Robinhood’s EU stock tokens explicitly carry that distinction in their disclosures: they are derivatives that expose investors to counterparty and insolvency risks tied to Robinhood’s financial position.
A tokenized stock can look identical in an app and carry entirely different legal rights depending on its structure.
Crypto rails enter the securities stack, or incumbents control the upgrade?
If pilots succeed and the exemption expands, issuer-sponsored tokenized shares and custodial tokenized securities will have clearer regulatory pathways, and crypto-native platforms will compete for tokenized equity flows alongside Nasdaq’s DTC-compatible model and ICE’s parallel digital venue.
Stablecoin settlement becomes a standard post-trade mechanism for liquid securities, and smart contract networks that carry tokenized equities become a durable infrastructure.
The winners extend beyond the firms that launch products. Stablecoin issuers gain a settlement use case inside regulated securities markets, and high-throughput programmable chains gain sustained demand from securities settlement activity.
Wallet providers and tokenization agents enter a market previously controlled by broker-dealers, and the crypto-native trading stack gains a securities-grade use case, legitimizing it across jurisdictions.
However, if the SEC allows tokenization primarily through Nasdaq’s DTC-compatible model and ICE’s regulated venue. The innovation exemption for crypto-native and AMM-based trading stays narrow, heavily volume-capped, or restricted to institutional participants.
Tokenization modernizes settlement mechanics, and the competitive opening for crypto-native platforms stays narrow.
Broad exemptions for tokenized trading could undermine investor protection and market stability if tokenized securities trade outside the long-standing protections of the securities markets.
Peirce warned that third-party tokenized stocks can expose holders to counterparty and insolvency risks tied to the tokenizing intermediary’s own financial position.
Those risks provide regulators with a durable justification for keeping crypto-native venues at the margins while incumbents absorb the technological upgrade.
The competitive map
Three models are now competing for the next securities pipe.
Nasdaq’s DTC-compatible approach keeps tokenized and traditional shares on the same order book, with incumbents controlling settlement.
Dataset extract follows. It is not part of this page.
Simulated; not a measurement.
{"material": "amorphous Si₀.₉Al₀.₁O₁.₉₅ on monolayer WS₂", "family": "amorphous insulators on monolayer channels", "design": {"channel": "WS2", "host": "Si", "guest": "Al", "share": 0.1, "nitrogen": 0}, "what": "one periodic stack of amorphous Si₀.₉Al₀.₁O₁.₉₅ and monolayer WS₂, with two interfaces", "formula": "Al4W12H8O88S24Si39", "method": "A stack is periodic, with one perfect trigonal prismatic sheet of 12 formula units between the two faces of a film of the insulator. The film was melted and quenched alone by the learned potential PET-MAD, with every mass set to 25 u, and four hydrogens on each face, which extra anions balance (two H₂O in an oxide). Restraints kept it within 21 Å, the anions apart, and each hydrogen on an anion near its face. That potential, with D3's dispersion, laid the sheet on the film and set the stack's height. Then r²SCAN+rVV10 relaxed its atoms for up to about eight steps at Γ, and r²SCAN at one other k-point lined up the sheet and the film's middle by the potentials at their atoms. The insulator's edges are medians over 6 cells of the glass alone, which PET-MAD quenched and r²SCAN relaxed. They are from PBE0 with 1/ε∞ of exact exchange, in one snapshot of PET-MAD's zero-point and 300 K vibrations. The sheet is cut from the 2H crystal, as r²SCAN+rVV10 relaxes that. Its edges are the free sheet's in HSE06, each moved as spin–orbit coupling moves r²SCAN's. The code is our DFT code, but for the crystal, the spin–orbit shifts and the glass's ε∞, which are VASP's.", "check_against_measurements": {"summary": "This method failed its check, against 20 barriers for holes by photoemission on MoS₂ and WS₂ of one or more layers. A change of insulator was 1.31 eV off (root mean square), where 0.5 was allowed and predicting no change gives 1.28. The values were 1.0 eV off, and the worst, one each of TiO₂ and ZnO, 2.5 eV. Three changes of channel on silica were 0.95 eV off, against 0.57. Six conduction edges by internal photoemission were from 0.4 eV too low to 1.4 eV too high. These figures are from before hydrogen was tethered to the anions in the melt. The channel's gap, which the barrier for electrons subtracts, is unchecked, as are the density, the permittivity and the bonds.", "properties": {}}, "caveats": ["The barriers rest on the dipoles of the film's faces, which the potential and the assumed amount of hydrogen set, and the standard errors leave that out. The potential feels no long-range field, and nothing keeps a film unpolarised. So a stack's barriers are for the film's middle, between faces whose own can differ by 2 eV. An insulator that is grown on a sheet may meet it quite differently, and its screening of the sheet's gap isn't included.", "A stack has a gap if r²SCAN gives it over 0.3 eV at its one k-point. The others are averaged in, and the mean is unsound if they are the majority.", "By our own rule, a cell is partly crystallised if its cations' strongest Bragg peak is over half a perfect crystal's. Glassy ones have 0.15 to 0.4 of it, and some lie between.", "The hybrid's gaps of these glasses can miss those of real films by about 2 eV either way. Silica's is 9.9 eV against a measured 8.9 (Afanas'ev and Stesmans, 2000).", "The quick quench leaves defects in some films, such as molecules of water, or silicon with under four anions."], "against_photoemission": "This very pair wasn't compared. In the check's SiO₂ on monolayer WS₂, the barrier for holes is 0.97 eV above one group's measured value. In the check's SiO₂ on multilayer WS₂, the insulator's conduction edge over the channel's valence edge is 0.59 eV above one group's measured value, and the barrier for holes is 0.85 eV above one group's measured value. This design may miss by another amount.", "this_stack": {"electron_barrier_ev": 3.056, "hole_barrier_ev": 4.177, "r2scan_gap_at_one_k_point_ev": 2.451}, "mean_of_all_stacks": {"electron_barrier_ev": 2.832, "hole_barrier_ev": 4.398, "percent_with_a_gap": 87.5}, "partly_crystallised": false, "strongest_bragg_peak_of_the_cations": 0.274, "closest_pair_across_without_hydrogen": {"atoms": "S–O", "angstrom": 2.95}, "hydrogens_on_no_anion": 0, "oxygens_with_two_or_more_hydrogens": 0, "silicons_with_under_four_anions": 0, "quench_ps": 13.8, "structure_from_learned_potential": {"lattice_angstrom": [[10.97, 0.0, 0.0], [-5.485, 9.5, 0.0], [0.0, 0.0, 27.627]], "sites_fractional": [["W", 0.1622, 0.6713, 0.0474], ["S", 0.8289, 0.3389, 0.9912], ["S", 0.828, 0.3365, 0.1036], ["W", 0.3293, 0.0046, 0.0481], ["S", 0.9953, 0.6707, 0.991], ["S", 0.9961, 0.6712, 0.1037], ["W", 0.1623, 0.1716, 0.0479], ["S", 0.8287, 0.8371, 0.9912], ["S", 0.829, 0.838, 0.104], ["W", 0.3287, 0.5042, 0.0474], ["S", 0.9963, 0.1714, 0.9911], ["S", 0.9946, 0.1709, 0.1039], ["W", 0.4955, 0.8375, 0.048], ["S", 0.1622, 0.5046, 0.9909], ["S", 0.1619, 0.5051, 0.1035], ["W", 0.4949, 0.3377, 0.0479], ["S", 0.1626, 0.0048, 0.9916], ["S", 0.1615, 0.0041, 0.1043], ["W", 0.6619, 0.6705, 0.0478], ["S", 0.3282, 0.3372, 0.9912], ["S", 0.328, 0.3383, 0.1045], ["W", 0.829, 0.0043, 0.0475], ["S", 0.4957, 0.6715, 0.9912], ["S", 0.4951, 0.6707, 0.1043], ["W", 0.6622, 0.1712, 0.0474], ["S", 0.3294, 0.8383, 0.9916], ["S", 0.3286, 0.8373, 0.1044], ["W", 0.8286, 0.5042, 0.0478], ["S", 0.4951, 0.1709, 0.9912], ["S", 0.4963, 0.1715, 0.1043], ["W", 0.9953, 0.837, 0.0476], ["S", 0.6619, 0.5041, 0.9913], ["S", 0.6624, 0.5043, 0.1043], ["W", 0.9951, 0.3377, 0.0475], ["S", 0.6618, 0.0037, 0.9913], ["S", 0.6629, 0.0052, 0.1041], ["O", 0.3162, 0.0467, 0.5594], ["O", 0.7398, 0.5818, 0.6933], ["Si", 0.2918, 0.7285, 0.2661], ["Si", 0.3374, 0.8816, 0.8525], ["O", 0.4946, 0.5986, 0.693], ["Si", 0.6169, 0.8736, 0.2676], ["Si", 0.3165, 0.4557, 0.4186], ["O", 0.4142, 0.5146, 0.3016], ["O", 0.8584, 0.8652, 0.8176], ["Si", 0.0891, 0.5879, 0.5429], ["O", 0.7703, 0.0665, 0.6782], ["O", 0.3807, 0.5043, 0.8896], ["O", 0.7864, 0.6773, 0.3844], ["O", 0.2104, 0.8162, 0.2604], ["O", 0.4566, 0.8281, 0.247], ["Si", 0.8129, 0.196, 0.3024], ["O", 0.5431, 0.505, 0.2195], ["Si", 0.8523, 0.2309, 0.6647], ["O", 0.9611, 0.604, 0.5629], ["O", 0.4067, 0.1001, 0.6593], ["Si", 0.9457, 0.2315, 0.8574], ["Si", 0.2569, 0.4095, 0.8528], ["O", 0.5821, 0.7883, 0.3197], ["Si", 0.356, 0.7172, 0.5874], ["O", 0.9006, 0.2117, 0.3521], ["O", 0.8518, 0.675, 0.2024], ["O", 0.4598, 0.962, 0.5039], ["O", 0.4135, 0.6001, 0.3889], ["Si", 0.646, 0.6346, 0.6673], ["O", 0.2026, 0.9381, 0.726], ["O", 0.9757, 0.7244, 0.7635], ["Si", 0.5434, 0.4329, 0.5778], ["Si", 0.4601, 0.5859, 0.5083], ["O", 0.6834, 0.4124, 0.5655], ["O", 0.9352, 0.4148, 0.4114], ["O", 0.4796, 0.0262, 0.8392], ["O", 0.4756, 0.8793, 0.594], ["O", 0.0474, 0.109, 0.7646], ["Si", 0.4317, 0.2408, 0.4211], ["O", 0.5184, 0.3378, 0.2992], ["Si", 0.9922, 0.2992, 0.5688], ["O", 0.1979, 0.3808, 0.74], ["O", 0.5997, 0.5607, 0.6145], ["O", 0.2155, 0.9434, 0.4739], ["O", 0.8682, 0.948, 0.4821], ["O", 0.9116, 0.3163, 0.7141], ["O", 0.9714, 0.2523, 0.6251], ["O", 0.1565, 0.3731, 0.3973], ["O", 0.9323, 0.1924, 0.4454], ["Si", 0.2714, 0.0768, 0.6926], ["O", 0.3099, 0.6863, 0.3212], ["O", 0.6855, 0.9393, 0.5388], ["O", 0.064, 0.5084, 0.776], ["O", 0.2349, 0.9239, 0.8854], ["Si", 0.2119, 0.5233, 0.7633], ["Si", 0.0383, 0.4321, 0.2283], ["Si", 0.689, 0.9052, 0.6944], ["Si", 0.9612, 0.7654, 0.3849], ["O", 0.2984, 0.546, 0.8147], ["O", 0.3063, 0.6583, 0.7319], ["O", 0.1208, 0.9665, 0.8164], ["O", 0.8874, 0.2604, 0.8077], ["O", 0.0295, 0.9228, 0.403], ["Si", 0.3324, 0.125, 0.6101], ["O", 0.4154, 0.2917, 0.5985], ["Al", 0.7984, 0.587, 0.7525], ["O", 0.5092, 0.4744, 0.5257], ["O", 0.0826, 0.5695, 0.4846], ["O", 0.2363, 0.8186, 0.8049], ["O", 0.9275, 0.3256, 0.2691], ["O", 0.1132, 0.4615, 0.5645], ["O", 0.9635, 0.7439, 0.3247], ["O", 0.9516, 0.481, 0.1935], ["Si", 0.9837, 0.3004, 0.4004], ["Si", 0.7011, 0.7756, 0.7949], ["Si", 0.1644, 0.022, 0.4357], ["O", 0.5229, 0.8521, 0.689], ["Si", 0.7977, 0.6227, 0.3302], ["O", 0.2611, 0.2911, 0.818], ["O", 0.7743, 0.4668, 0.3329], ["O", 0.591, 0.7699, 0.8342], ["Si", 0.1278, 0.847, 0.7739], ["Si", 0.4324, 0.65, 0.3339], ["O", 0.9839, 0.1053, 0.8562], ["Si", 0.3617, 0.035, 0.504], ["O", 0.6034, 0.1356, 0.5675], ["O", 0.4448, 0.1893, 0.4758], ["O", 0.8202, 0.1907, 0.8958], ["O", 0.6877, 0.6164, 0.2895], ["Si", 0.9618, 0.5457, 0.4462], ["O", 0.1874, 0.0775, 0.6424], ["O", 0.7962, 0.4319, 0.7696], ["Si", 0.5634, 0.9786, 0.5495], ["O", 0.7834, 0.7317, 0.5382], ["Si", 0.9941, 0.013, 0.8131], ["O", 0.827, 0.5344, 0.4735], ["Si", 0.9046, 0.3774, 0.7667], ["O", 0.4182, 0.6368, 0.5564], ["Al", 0.7017, 0.6708, 0.2225], ["Al", 0.4331, 0.6682, 0.8603], ["O", 0.6812, 0.6253, 0.7829], ["Si", 0.6293, 0.317, 0.334], ["O", 0.8559, 0.3075, 0.5486], ["O", 0.1003, 0.3631, 0.8724], ["Si", 0.2057, 0.2483, 0.7613], ["Si", 0.7329, 0.832, 0.5122], ["O", 0.566, 0.2747, 0.3878], ["O", 0.0121, 0.1891, 0.5358], ["O", 0.6728, 0.2085, 0.3131], ["Si", 0.7268, 0.2903, 0.5811], ["O", 0.0295, 0.685, 0.4115], ["O", 0.7278, 0.8069, 0.6609], ["O", 0.2322, 0.7257, 0.5596], ["O", 0.1879, 0.5753, 0.2416], ["O", 0.736, 0.0387, 0.2779], ["O", 0.6858, 0.8173, 0.2285], ["O", 0.1303, 0.1292, 0.465], ["O", 0.3142, 0.6441, 0.6399], ["O", 0.0857, 0.3316, 0.2002], ["O", 0.3624, 0.7686, 0.8799], ["O", 0.3234, 0.5058, 0.474], ["O", 0.7133, 0.8794, 0.7504], ["O", 0.3011, 0.2076, 0.7286], ["Al", 0.8216, 0.5956, 0.5312], ["O", 0.2925, 0.1074, 0.3979], ["Si", 0.4117, 0.6864, 0.6874], ["Si", 0.9823, 0.1142, 0.4831], ["O", 0.759, 0.2913, 0.6382],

ICE’s parallel digital venue targets 24/7 operations and stablecoin funding. The crypto-native model tests whether securities can trade on-chain through crypto infrastructure under SEC conditions.
| Model | Main players | How it works | What it means |
|---|---|---|---|
| Nasdaq / DTC-compatible model | Nasdaq, DTC, broker-dealers | Tokenized and traditional shares trade on the same order book; T+1 settlement preserved | Incumbents modernize the pipe without changing the market structure too much |
| ICE / NYSE digital venue model | ICE, NYSE, regulated intermediaries | Parallel tokenized securities platform targeting 24/7 operations, instant settlement, dollar-sized orders, and stablecoin funding | Wall Street builds its own onchain venue before crypto platforms take the lead |
| Crypto-native model | Coinbase-style platforms, Kraken-style products, AMMs, wallets, tokenization agents | Tokenized securities trade through crypto infrastructure under SEC exemption conditions | Crypto rails get a chance to compete for stock-market flow |
The SEC exemption determines which of these models can legally compete, and the scope of that determination sets the boundary of the opening.
Atkins framed the exemption as letting the market discover whether crypto infrastructure can carry stocks more efficiently than the current venue-clearing-custody sequence.
That test, run under regulatory supervision with white-listed participants and volume limits, is the policy event Bloomberg reported.
The SEC is letting crypto rails compete for the business of carrying stocks, and the exemption will measure if they can win.